Investment protection: an important advantage of RDF and SPARQL

A current customer project has once again shown me two important advantages of the W3C standards around semantic technologies and graph data:

Stability, in the sense of portability of data and queries
Choice of products between which I can exchange my data and queries
And thus an investment protection that proprietary graph databases do not offer

tl;dr

Why RDF? Because it protects your investment!

In the example: Data migration to a new product after 6 years, effort: 1 day. Migration of existing queries: probably less than 4% changes. The data model remains, the APIs and queries for customers remain. The customer could choose between three products to meet the changed requirements.

Stability

The point here is that the data itself represents the value that RDF will retain in the future. Considerable resources have probably gone into structuring, collecting, merging, validating and maintaining this data.

In order to maintain this value, a stable data format is important.

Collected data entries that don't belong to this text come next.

Simulation summary

Task: estimate the r2SCAN ΔSCF on r2SCAN+rVV10 geometries result for a C atom (bonded to 3 H and Al, and to Ru of the surface; one of 2 alike) of intact adsorbed AlMe3 on pristine RuAl(110) (adsorbed at an areal density of 1.00/nm²) (remark: its lab check passed, but had no case like this).
Answer: EB(C 1s) (EF = 0, calibrated to one experimental line) 283.76 eV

Calculated properties

| Compound | Space group | Theory | Result |
|---|---|---|---|
| Mg2Ni2RhO6 | C2/m | r2SCAN+U | principal EFG component Vzz at the Mg site -0.19 ×10²¹ V/m²; EFG asymmetry parameter η at the Mg site 0.24; absolute value of the nuclear quadrupole coupling constant of magnesium 0.915 MHz; highest NQR transition frequency for Mg 0.271 MHz; principal EFG component Vzz at the Ni site 4.98 ×10²¹ V/m²; EFG asymmetry parameter η at the Ni site 0.01 |
| CaBiCrO5 | P21/c | r2SCAN+U | principal EFG component Vzz at the Ca site -2.18 ×10²¹ V/m²; EFG asymmetry parameter η at the Ca site 0.50; absolute value of the nuclear quadrupole coupling constant of calcium 2.15 MHz; highest NQR transition frequency for Ca 0.450 MHz; principal EFG component Vzz at the Bi site -63.5 ×10²¹ V/m²; EFG asymmetry parameter η at the Bi site 0.31 |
Computed values

crystal, functional, remark, thermochemical threshold energy at 0 K [eV]
gas-phase dissociative electron attachment e⁻ + SbEtCl2 → SbCl2⁻ + C2H5, ωB97M-V//ωB97X-D3(BJ), not checked against measurements; a ground state's spin is unsure, 0.51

I want to still be able to read this data in 10 years' time, otherwise my investment is lost, or at least requires considerable additional resources to convert the data into a format that is currently opportune or fashionable.

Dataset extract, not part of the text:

Q: What does r²SCAN give for TiO2 [P3221] (+1.6% uniaxial strain along [1-100])?
A: The lattice constant a is 5.783 Å, the lattice constant c is 6.235 Å, the density is 2.226 g/cm³, the mean distance to the nearest neighbour is 1.812 Å, the shortest distance from Ti to its first shell of neighbours is 1.810 Å and the longest distance from Ti to its first shell of neighbours is 1.815 Å.
Measurements on unstrained TiO2 (rutile, P42/mnm) find a density of 4.2 g/cm³.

First-principles data

With r2SCAN meta-GGA, we obtain for YbHOSe (space group P21/m) an avg. NN distance at the Yb site (3 neighbors) of 2.288 angstrom.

This is where a standard like RDF helps. Yes, it is slowly changing. And that's precisely why I can still access and work with it 10 years later using various tools. My investment is protected.

In addition:

Many products support RDF

There are now a number of products for working with the standards around RDF.

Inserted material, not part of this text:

Task: estimate the BLYP result for ZnMgLi2Sb2 (P-4m2, no. 115).
Answer: softest optical mode frequency at q = 0 (negative if unstable) 59.93 cm^-1

Q: What does DFT (r2SCAN) give for Ca3S2Se (P-3m1, no. 164) ((10-10)-plane biaxial strain: -3.6%)?
A: The softest optical mode frequency at q = 0 (negative if unstable) is 119.7 cm^-1, the mean κ_lat (T = 300 K) is 13.46 W/(m·K), the basal-plane (⊥ c) lattice thermal conductivity at T = 300 K is 14.07 W/(m·K), the c-axis κ_lat at 300 K is 12.25 W/(m·K) and the direction-averaged lattice contribution to the thermal conductivity at 300 K with every element isotopically pure is 14.32 W/(m·K).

These include various triplestores and graph databases. And all of them offer different features and focuses that make them suitable for different applications.

Whether I need particularly fast rule processing, incremental validation of updates even for huge amounts of data, connection to unstructured data or full-text search engines, transactions, time-based queries, location-based queries, high availability or connection to the preferred programming language: there is an offer for almost everything that covers the requirements.

And your data still remains in a standardized format that you may be able to process in another application or database in 5 years.

In addition, there is a wide range of tools and methods for working with this data, from user interfaces, various inference systems, visualization libraries, SQL-to-RDF adapters, there is a lot available. These range from open source to freeware to high-priced enterprise-level products.

In addition, there is training material, examples, code and business and scientific articles galore, and for many problems there is an already formulated solution. Anyone who wants to familiarize themselves with the field will find more than enough training material, both for training employees and for self-study.

If I compare this with Neo4J, for example: one provider, one query language, one database implementation, a limited selection of tools. This may seem like an advantage at first: no choice also means no learning and decision-making process once Neo4J has been implemented. But it also means "no choice" when new skills are required after a longer period of use. It also means transforming the data if the new capabilities require a new database.

An example

My current customer is looking for a new triplestore for a database of 600 million triples that is to grow to 900 million.

In the current application, more than 600 queries are run every time the data is updated to validate the data.

To test the alternatives, I exported the 600 million triples from the existing database into a standardized format (NQuads), transformed them into another standardized format (TriG) using an existing tool and imported them into three different triplestores.

This went off without a hitch. Data migration effort in three different products: one day.

I then sent the existing 600 validation queries - unchanged - to all three alternative products, and of the 600 validations, all were accepted and processed, and only for 20-25 validations out of 600 did the different stores claim errors in the - valid - data.

This is a more than good result, 96.x% of the queries run with the new stores without any changes.

This preserves the investment, the effort to adapt these 20+ queries is very manageable, there was basically no effort to convert the data.

Summary

My customer can today by his decision for W3C standards 6 years ago:

without the cost of a data migration
with minimal costs for customizing existing queries (<5% changes)
increase the performance of the existing solution by an order of magnitude
increase robustness and resilience by switching to an HA-Configuration
simplify the existing architecture
significantly reduce the scope of self-written services

His costs are limited to the one-off costs for the actual improvements: the queries are converted into constraints, the architecture is simplified to work with a smaller number of self-written services.